One of the key synchronisms of the conventional Hittite chronology is the letter from Suppiluliumas I to Akhenaten in the EA letters. (EA 41)   There is also an Aziru in the EA letters, and the archives at Hattusa yielded a series of treaties between Suppiluliumas I and his descendants with an Aziru and his descendants.  Therefore, it has been assumed by scholars that these are the same people, and therefore Suppiluliuma I was contemporary with Akhenaten, and his sons and grandsons Mursilis II, Muwatalis II, and Hattusilis III must have lived during and immediately after the Amarna Era.  


However, as we demonstrated in Chapters 9 and 15, it is impossible to place Seti of Dynasty 19 immediately after the end of the Amarna Era.  Multiple lines of evidence show that at least 225 years passed from the accession of Amenhotep IV/Akhenaten to the death of Amenophis/Taharqa in 664 BC.  


These include:


Manetho lists 6-8 kings of Dynasty 18 between Orus/Akhenaten and Seti.
The 400 Year Stele places four centuries between year 18 of Ahmose I (1063 BC) and Seti’s conquest of Thebes. (663 BC)
Josephus gives 393 years from the first expulsion of the Hyksos to the arrival of Sethos (670 BC)
The 22nd Dynasty clearly ascends 120 years above the reign of Shoshenq III, putting its beginning between 841 and 811 BC.
The Biblical text gives 390 years from the death of Solomon to the destruction of Jerusalem by Nebuchadnezzar, which is confirmed by the king list of Judah.  We’ve shown this occurred in year 37 of Rameses II.  This requires roughly four centuries between Thutmose III and Rameses II.

For the reasons above, it is impossible for the Suppiluliumas who wrote EA41 to Akhenaten to have been the grandfather of Hattusilis III who made the Treaty of Kadesh with Rameses II. Therefore the Suppiluliumas who corresponded with Akhenaten and Shatti-waza cannot be the same man as Suppiluliumas I.

The conventional chronology places these four eras of the city of Hattusa from 2,200 to 1,178 BC.  Early excavations of Hattusa led archaeologists to believe that this civilization flourished in the 9th to 6th centuries BC.  However, the discovery of the Treaty of Kadesh between Hattusilis III and Rameses II caused them to move the Hittites into the second millennium, because that is when they believed Rameses II lived.  Thus the normal means of archaeology suggested a much more recent date for the Hittites; but, the chronology of Egypt trumped what their eyes were telling them.

Revising the Hittites - The Strong Synchronisms

As with all other kingdoms whose chronology was calibrated to Egypt, we find the chronology of Hattusa has been shifted back in time by six to twelve centuries.

We find twelve strong synchronisms between the kings of Hattusa and the Egyptian and Biblical kings.   These are sufficient to give us the general layout of Hittite history, though we may still be a bit squishy on the details in between.  The synchronisms are as follows:

#1. Pamba of Hattusa ca. 1530 BC
An inscription of Naram Sin of Akkad names Pamba of Hattusa and another king of Kanesh in Anatolia.  Naram Sin is confidently dated as a contemporary of Moses, and died in 1516 BC.  This defines the beginning of the so-called “Hattic Period.”

**Problem statement**
According to the text on Hittite chronology, which discovery caused archaeologists to move the Hittites into the second millennium?

**Supplied entries**
Relaxed structures: Ta3Ni2Si

One point defect at a time was put into Ta3Ni2Si: Si vacancy; Ta-on-Ni antisite; Ta vacancy. The perfect cell has 24 atoms. Its lattice was held, and the atoms relaxed.

Ta3Ni2Si (Fd-3m), relaxed in PBEsol (VASP):
{"group": "Fd-3m", "origin": 2, "cell": {"a": 11.068}, "sites": [["Ni", "32e", 0.0425, 0.0425, 0.7075], ["Si", "16d", 0, 0, 0.5], ["Ta", "48f", 0.0766, 0.375, 0.375]]}

A neutral Si vacancy in Ta3Ni2Si (Fd-3m), 24-atom cell, relaxed in PBEsol (VASP):
{"group": "R-3m", "cell": {"a": 7.826, "c": 19.17}, "sites": [["Ni", "6c", 0, 0, 0.2908], ["Ni", "18h", 0.1078, 0.2157, 0.596], ["Si", "9e", 0, 0.5, 0], ["Ta", "18h", 0.0563, 0.5281, 0.8593], ["Ta", "18h", 0.0662, 0.5331, 0.6074]]}

A neutral Ta-on-Ni antisite in Ta3Ni2Si (Fd-3m), 24-atom cell, relaxed in PBEsol (VASP):
{"group": "R3m", "cell": {"a": 7.826, "c": 19.17}, "sites": [["Ni", "3a", 0, 0, 0.0823], ["Ni", "9b", 0.1095, 0.219, 0.9708], ["Ni", "9b", 0.2205, 0.1103, 0.7775], ["Si", "3a", 0, 0, 0.8741], ["Si", "9b", 0.1759, 0.3518, 0.7089], ["Ta", "3a", 0, 0, 0.6687], ["Ta", "9b", 0.0629, 0.5315, 0.2323], ["Ta", "9b", 0.0799, 0.54, 0.9834], ["Ta", "9b", 0.2007, 0.4014, 0.8498], ["Ta", "9b", 0.2008, 0.4017, 0.1022]]}

A neutral Ta vacancy in Ta3Ni2Si (Fd-3m), 24-atom cell, relaxed in PBEsol (VASP):
{"group": "Imm2", "cell": {"a": 7.826, "b": 7.826, "c": 11.068}, "sites": [["Ni", "4c", 0.1659, 0, 0.0854], ["Ni", "4c", 0.1733, 0.5, 0.1688], ["Ni", "4d", 0, 0.1624, 0.9183], ["Ni", "4d", 0, 0.3379, 0.3323], ["Si", "4c", 0.2461, 0, 0.8749], ["Si", "4d", 0, 0.2525, 0.1249], ["Ta", "2a", 0, 0, 0.3005], ["Ta", "2b", 0, 0.5, 0.5521], ["Ta", "2b", 0, 0.5, 0.9477], ["Ta", "8e", 0.1968, 0.2937, 0.7487], ["Ta", "8e", 0.1993, 0.1982, 0.4985]]}
Relaxed structures: TiFe

The outermost plane of Fe on both faces of a (110) film of TiFe was replaced by Co, Ru or Os. The film has 8 atoms in its cell. They relaxed, at the in-plane lattice that an earlier step gave it.

A (110) film of TiFe, about 8 Å thick, relaxed in PBEsol:
8
Lattice="4.1246 0 0 0 2.9165 0 0 0 19.1869" pbc="T T F"
Ti 2.062 0 6.489
Fe 0 1.458 6.66
Ti 0 0 8.549
Fe 2.062 1.458 8.55
Ti 2.062 0 10.637
Fe 0 1.458 10.637
Fe 2.062 1.458 12.527
Ti 0 0 12.698

A (110) film of TiFe, about 8 Å thick, with Co for the outermost Fe, relaxed in PBEsol:
8
Lattice="4.1246 0 0 0 2.9165 0 0 0 19.2078" pbc="T T F"
Ti 2.062 0 6.452
Co 0 1.458 6.699
Fe 2.062 1.458 8.533
Ti 0 0 8.574
Ti 2.062 0 10.634
Fe 0 1.458 10.675
Co 2.062 1.458 12.509
Ti 0 0 12.756

A (110) film of TiFe, about 8 Å thick, with Ru for the outermost Fe, relaxed in PBEsol:
8
Lattice="4.1246 0 0 0 2.9165 0 0 0 19.2078" pbc="T T F"
Ti 2.062 0 6.409
Ru 0 1.458 6.527
Ti 0 0 8.583
Fe 2.062 1.458 8.553
Ti 2.062 0 10.625
Fe 0 1.458 10.655
Ru 2.062 1.458 12.681
Ti 0 0 12.798

A (110) film of TiFe, about 8 Å thick, with Os for the outermost Fe, relaxed in PBEsol:
8
Lattice="4.1246 0 0 0 2.9165 0 0 0 19.2078" pbc="T T F"
Ti 2.062 0 6.379
Os 0 1.458 6.507
Ti 0 0 8.583
Fe 2.062 1.458 8.553
Ti 2.062 0 10.625
Fe 0 1.458 10.655
Os 2.062 1.458 12.701
Ti 0 0 12.829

**Result for this task**
The discovery of the Treaty of Kadesh between Hattusilis III and Rameses II.